Further, Gilmore questioned whether "any lawyer with a law license would tell Donald Trump anything like that" when it comes to automatic citizenship.
Gilmore said his own plan would allow immigrants who are already in the United States the opportunity to work, rather than deporting people who are already in the country.
"If their children are born in this country, they are protected by the guarantees of the 14th Amendment of the U.S. Constitution," said Gilmore. "People who are here right now might get a work permit but they cannot get amnesty."
Gilmore did agree that it is "abusing the system" when women enter the country specifically to have babies, but still, "it's dangerous to go into a situation where you take people who are not favored and begin to remove their citizenship. Trump and Walker are wrong about this.

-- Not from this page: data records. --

Surrogate-model predictions

| crystal | method | remark | work of separation W_sep [J m-2] |
|---|---|---|---|
| film of cubic Cr3Si (111) on orthorhombic AlInN2 (010) [wurtzite (10-10)] | ML-r²SCAN+rVV10 | this method failed a lab check: work of separation | 3.8 |
| film of cubic SrF2 (110) on cubic Ag2O (110) | ML-r²SCAN+rVV10 | - | 0.81 |
| film of cubic Ir (100) on SiO2 (001) [P4_12_12] | ML-r²SCAN+rVV10 | this method failed a lab check: work of separation | 2.01 |
| VB (111) covered by Ir (111) | ML-r²SCAN+rVV10 | this method has passed no lab check, and failed one on pairs that react | 5.08 |
| R-3m KHoS2(0001) on Cmcm Ta3N5(001) | ML-r²SCAN+rVV10 | - | 0.57 |
| film of orthorhombic Pb2OClF (010) on cubic BaS (100) | ML-r²SCAN+rVV10 | - | 0.24 |
| film of cubic V3Si (100) on cubic Ge (111) | ML-r²SCAN+rVV10 | this method failed a lab check: work of separation | 2.94 |
| Pmmn Cu3Al(100) on P-3m1 CaI2(0001) | ML-r²SCAN+rVV10 | this method failed a lab check: work of separation | 0.24 |
| film of tetragonal ZnCN2 (110) on cubic ScF3 (110) | ML-r²SCAN+rVV10 | - | 0.49 |
| film of hexagonal Hf2S (0001) on cubic Co2MnSi (211) | ML-r²SCAN+rVV10 | - | 4.23 |
| film of trigonal TiS2 (0001) on rhombohedral Ga2O3 (10-11) | ML-r²SCAN+rVV10 | - | 0.33 |
| film of hexagonal BaAg5 (10-10) on hexagonal WC (10-11) | ML-r²SCAN+rVV10 | - | 2.19 |
| film of tetragonal ZrS (001) on tetragonal Sr2TiO4 (001) | ML-r²SCAN+rVV10 | this method failed a lab check: work of separation | 0.49 |
| film of orthorhombic Pt2Ge3 (100) on orthorhombic Rh2S3 (010) | ML-r²SCAN+rVV10 | this method failed a lab check: work of separation | 2.24 |
| P-3m1 Nd2O3(01-11) on Fm-3m HgF2(111) | ML-r²SCAN+rVV10 | - | 2.12 |
| film of rhombohedral RbLaSe2 (10-14) on trigonal AlPO4 (0001) | ML-r²SCAN+rVV10 | - | 1.23 |
| P-6m2 WN(0001) on C2221 Y3TaO7(110) | ML-r²SCAN+rVV10 | this method failed a lab check: work of separation | 2.55 |
| film of cubic BaZrO3 (100) on rhombohedral ZrCl2 (0001) | ML-r²SCAN+rVV10 | - | 0.31 |
| film of cubic SrMnO3 (100) on tetragonal HfO2 (100) | ML-r²SCAN+rVV10 | - | 2.17 |
| film of orthorhombic ZrGe (110) on hexagonal Zr5Ge3 (10-10) | ML-r²SCAN+rVV10 | - | 3.77 |
| I4/mcm Ir3Si(001) on P63/mcm Nb5N6(10-10) | ML-r²SCAN+rVV10 | - | 4.66 |
| P-3m1 PtTe2(0001) on Fm-3m BaTe(100) | ML-r²SCAN+rVV10 | this method failed a lab check: work of separation | 0.42 |
| film of tetragonal ZnIn2Se4 (100) on tetragonal ZnSnP2 (110) | ML-r²SCAN+rVV10 | - | 0.68 |
| film of tetragonal K2PdCl4 (001) on monoclinic BiVO4 (010) | ML-r²SCAN+rVV10 | - | 0.25 |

Wrong."
The former governor pointed out that he does not support the abuse of the system by encouraging "anchor babies," but he does not believe that Trump's plan "will end up being the law; that's absolutely not possible."
Gilmore also addressed Democratic front-runner Hillary Clinton's use of a private server, telling the program he called on Wednesday for a special prosecutor to be appointed in the case.
"What you have now is the Justice Department investigating Hillary Clinton, so the Obama administration is investigating the Obama administration," he said. "Even if they were to say at some point Hillary Clinton is OK, nobody would believe it."